(Anti)symmetric multivariate trigonometric functions and corresponding Fourier transforms

TL;DR

This paper introduces symmetric and antisymmetric multivariate sine and cosine functions as eigenfunctions of the Laplace operator, establishing their orthogonality and defining new Fourier-like transforms in multiple dimensions.

Contribution

It presents novel multivariate special functions based on determinants and antideterminants, and develops their orthogonality properties and Fourier transforms.

Findings

Functions are eigenfunctions of the Laplace operator.

Orthogonality of functions enables Fourier-like transforms.

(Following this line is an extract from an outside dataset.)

Calculated properties

| formula | symmetry | theory | optical transition energy (median) [eV] |
|---|---|---|---|
| Cs2Rb4Au6Sb3As | Pm, monoclinic | r2SCAN0 | 4.380 |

New multivariate transforms generalize classical Fourier analysis.

Abstract

Four families of special functions, depending on n variables, are studied. We call them symmetric and antisymmetric multivariate sine and cosine functions. They are given as determinants or antideterminants of matrices, whose matrix elements are sine or cosine functions of one variable each. These functions are eigenfunctions of the Laplace operator, satisfying specific conditions at the boundary of a certain domain F of the n-dimensional Euclidean space. Discrete and continuous orthogonality on F of the functions within each family, allows one to introduce symmetrized and antisymmetrized multivariate Fourier-like transforms, involving the symmetric and antisymmetric multivariate sine and cosine functions.